From the Don Hahn interview below, list every film title mentioned in the reply that opens with "Oh wow, yeah", giving each film once in order of first mention.

EXCERPTED TEXT:
================
To celebrate the upcoming release of Frankenweenie on DVD and BluRay on 25th February, we sat down with legendary Disney producer Don Hahn (Beauty and the Beast, the Lion King, Who Framed Roger Rabbit, and many many more) to pick his brains on the film and the current state of animation. Read on to find out what he had to say about working with Tim Burton, and how the 2012 Olympic Games almost ruined Frankenweenie.
Hi Don, thanks for taking the time to speak with us today.
No problem it’s my pleasure
You’ve worked on some fantastic films during you’re career at Disney, ranging from one of my personal favorites The Fox and the Hound right the way through to your latest stop motion Frankenweenie and the upcoming live action Maleficent, so this is definitely a bit of a tough first question, but what was your favorite feature to work on to date?
Oh wow, yeah, that’s like saying what’s your favorite battle in all of the wars, they’re all different, they’re all challenging , they’re all, you know with some distance, they’re all very special and they’re very special because of the people. You forget all of the pain, and you remember the people and I think certainly in recent future, aside from Frankenweenie which we’ll talk about, films like Beauty and the Beast and Roger Rabbit are all really special movies because of the people and the circumstances and times they represent, but I feel the same about the Lion King, it’s like trying to pick your favorite child; they’re all different they all have different needs and they have lives of their own. Movies like The Lion King have been huge and live on every night on Broadway and have been wonderful, but I love the smaller movies as much as I love that, I love the Emperors New Groove as much as I love the Lion King.
================
DATASET:
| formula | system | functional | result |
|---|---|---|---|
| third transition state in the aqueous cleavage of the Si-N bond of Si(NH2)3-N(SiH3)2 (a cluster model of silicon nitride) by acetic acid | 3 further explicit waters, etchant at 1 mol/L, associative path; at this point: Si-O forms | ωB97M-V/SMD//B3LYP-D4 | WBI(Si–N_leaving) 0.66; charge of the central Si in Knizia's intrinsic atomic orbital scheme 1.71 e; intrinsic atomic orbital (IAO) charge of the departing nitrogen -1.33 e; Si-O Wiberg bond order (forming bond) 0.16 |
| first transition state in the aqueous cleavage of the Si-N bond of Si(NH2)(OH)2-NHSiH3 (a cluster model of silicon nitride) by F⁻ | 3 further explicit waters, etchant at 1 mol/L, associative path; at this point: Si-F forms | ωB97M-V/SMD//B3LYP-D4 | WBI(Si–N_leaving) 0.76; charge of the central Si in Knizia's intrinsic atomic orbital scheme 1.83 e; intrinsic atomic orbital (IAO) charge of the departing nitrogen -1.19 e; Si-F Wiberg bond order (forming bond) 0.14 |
================
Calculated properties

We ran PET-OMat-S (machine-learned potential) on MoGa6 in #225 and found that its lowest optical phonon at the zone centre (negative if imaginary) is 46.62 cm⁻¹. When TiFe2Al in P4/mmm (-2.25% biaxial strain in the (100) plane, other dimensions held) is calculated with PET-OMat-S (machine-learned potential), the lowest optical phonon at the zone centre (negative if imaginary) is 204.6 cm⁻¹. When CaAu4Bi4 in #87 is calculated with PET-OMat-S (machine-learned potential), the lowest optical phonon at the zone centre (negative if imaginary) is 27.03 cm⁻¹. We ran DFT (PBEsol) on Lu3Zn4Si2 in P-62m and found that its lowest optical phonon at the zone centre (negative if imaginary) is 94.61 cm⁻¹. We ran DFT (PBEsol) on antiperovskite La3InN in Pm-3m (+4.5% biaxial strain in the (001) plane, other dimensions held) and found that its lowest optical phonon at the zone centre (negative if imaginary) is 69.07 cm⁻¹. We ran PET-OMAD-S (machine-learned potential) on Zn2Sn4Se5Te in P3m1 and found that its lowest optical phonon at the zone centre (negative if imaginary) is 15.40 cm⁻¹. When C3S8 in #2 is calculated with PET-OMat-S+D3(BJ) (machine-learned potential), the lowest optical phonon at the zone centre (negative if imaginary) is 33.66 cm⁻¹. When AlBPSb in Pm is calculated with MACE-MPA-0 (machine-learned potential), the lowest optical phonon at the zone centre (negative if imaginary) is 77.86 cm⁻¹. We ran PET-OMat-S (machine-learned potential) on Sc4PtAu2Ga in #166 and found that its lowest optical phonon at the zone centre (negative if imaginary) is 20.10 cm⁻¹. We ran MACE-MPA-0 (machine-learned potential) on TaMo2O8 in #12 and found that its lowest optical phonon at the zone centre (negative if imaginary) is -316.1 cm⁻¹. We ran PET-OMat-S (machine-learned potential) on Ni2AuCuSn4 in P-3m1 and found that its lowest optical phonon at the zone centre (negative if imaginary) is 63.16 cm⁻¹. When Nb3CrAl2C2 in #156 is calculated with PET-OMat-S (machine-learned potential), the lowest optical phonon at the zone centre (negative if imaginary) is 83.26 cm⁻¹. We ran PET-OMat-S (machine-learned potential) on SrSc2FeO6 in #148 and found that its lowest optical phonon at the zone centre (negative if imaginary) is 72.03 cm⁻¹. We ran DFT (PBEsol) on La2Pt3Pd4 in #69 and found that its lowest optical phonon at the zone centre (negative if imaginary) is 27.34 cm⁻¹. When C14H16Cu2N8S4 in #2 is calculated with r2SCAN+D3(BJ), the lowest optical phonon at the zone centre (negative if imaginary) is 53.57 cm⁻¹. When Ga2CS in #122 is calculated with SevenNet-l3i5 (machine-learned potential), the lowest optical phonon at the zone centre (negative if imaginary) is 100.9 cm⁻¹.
================
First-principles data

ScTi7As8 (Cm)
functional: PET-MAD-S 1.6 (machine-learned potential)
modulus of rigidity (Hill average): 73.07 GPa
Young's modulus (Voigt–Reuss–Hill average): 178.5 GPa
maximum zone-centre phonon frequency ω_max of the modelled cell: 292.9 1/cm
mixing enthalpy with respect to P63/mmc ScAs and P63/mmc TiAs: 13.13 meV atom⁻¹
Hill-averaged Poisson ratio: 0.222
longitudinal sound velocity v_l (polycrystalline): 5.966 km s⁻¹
================
WORKED SOLUTION:
- Frankenweenie
- Beauty and the Beast
- Roger Rabbit
- The Lion King
- The Emperors New Groove